Most temples also contain a library, usually a decorated wooden building raised on a podium, and a sala where novice monks or orphaned children are educated by ordained monks. It is customary to have a bodhi tree within the temple grounds. It was under this thick trucked tree with heart shaped leaves that Buddha became “enlightened”.

 

To one side of the temple grounds, identified by the saffron robes hanging out of windows, are the monks’ quarters. Monks administer, clean and look after the wat, as well as teaching and meditating in it.

 

All temples are covered in small, highly reflective mosaics of colored glass. Their significance is to drive away evil spirits – if they approach too close they will see their reflection and be frightened away. There are other precautions to ward off bad spirits, including the monster figures often guarding doorways. Many temples are approached by long flights of steps, guarded at the base by pairs of fearsome serpent heads (nagas) whose long scaly backs form the walls on either side of the steps.

 

Singhas are very popular in Northern Thailand. These are stylized lion statues, and originate in Burmese folklore.

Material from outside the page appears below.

Within r²SCAN+rVV10, ordered Cd0.5Zn0.5SnAs2 (#82) is found to have a calculated least direct gap of 0.15 eV.
Within DFT (r2SCAN), ScHf2N3 (P-3m1) is found to have a shear modulus of 183 GPa and a Young's modulus of 444 GPa.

They represent strength and power and are usually depicted with mouth half open, seated outside temple door, or devouring a frightened victim.

 

The Kalais a monster that devours itself, representing the relentless passage of time. It is usually shown without its lower jaw, which it has already eaten. Originally a Hindu god, it is often seen above windows and doors.

 

Kinnari are beautiful women above the waist, but with the wings and legs of a bird. They are companions to the gods, and are Himalayan and Animist in concept. Ornate Kinnari are popular in Chiang Mai temples.

 

The Hongse is a mythical swan-like creature, the mount of the god Brahma. It is often seen in the Northern Thailand as a decoration for ornamental gates or standing on a tall pole in front of the wiharn.

 

All temples contain at least one, and usually many, Buddha images. They can be made from a wide range of materials, but are commonly brick based and covered in cement or plaster stucco. Smaller or more venerable statues will be made of molded bronze, brass or gold. In front of the main image in every temple will be an arrangement of offerings, including lotus blossoms covered in a tea cozy like hood of dried flowers, bronze or copper money trees and commonly a host of lesser Buddha statues, donated by worshippers to make merit.

 

The physical features of Buddha are largely determined by convention. These vary over time and from place to place. All Buddha’s though, have certain features in common. There is a lotus bud on the head to symbolize enlightenment, and very long earlobes which show he was of a royal family who wore such heavy earrings that the ears became lengthened. The fingers are, in most styles, of equal length, as are the toes.

 

Some statues of Buddha are very different. The Chinese favor an obese, pot bellied Buddha. This Buddha is associated with happiness, wealth, food and plenty. A fine example towers over the food market at Chiang Rai. An emaciated statue refers to Buddha’s experiment as an ascetic – when he decided that total self denial was unnecessary, and developed the idea of ‘the middle path’.

 

Buddha may be pictured in number of different poses. Most usually he is seated cross legged, which indicated meditation. If the right hand is raised, palm outwards, this indicates that Buddha is imploring peace. With left hand raised, palm up, he is teaching. If two fingers are held up, he is blessing. If both bands are down, then Buddha has achieved enlightenment.

 

The reclining Buddha, in which he is seen resting on a cushion with one arm holding his head, refers to the death of Buddha – the point at which he achieved nirvana.

 

The walking Buddha refers to walking meditation – regarded as very difficult by most monks. Standing with both hands raised, palms outwards, is a sign of power and refers to a legend in which Buddha stopped the sea from engulfing a village by adopting this pose.

 

All Buddha images are designed according to precise convention. The sculptor has no artistic freedom in which to work. The changes through time and place of the statues is a catalogue of cultural evolution, not artistic development.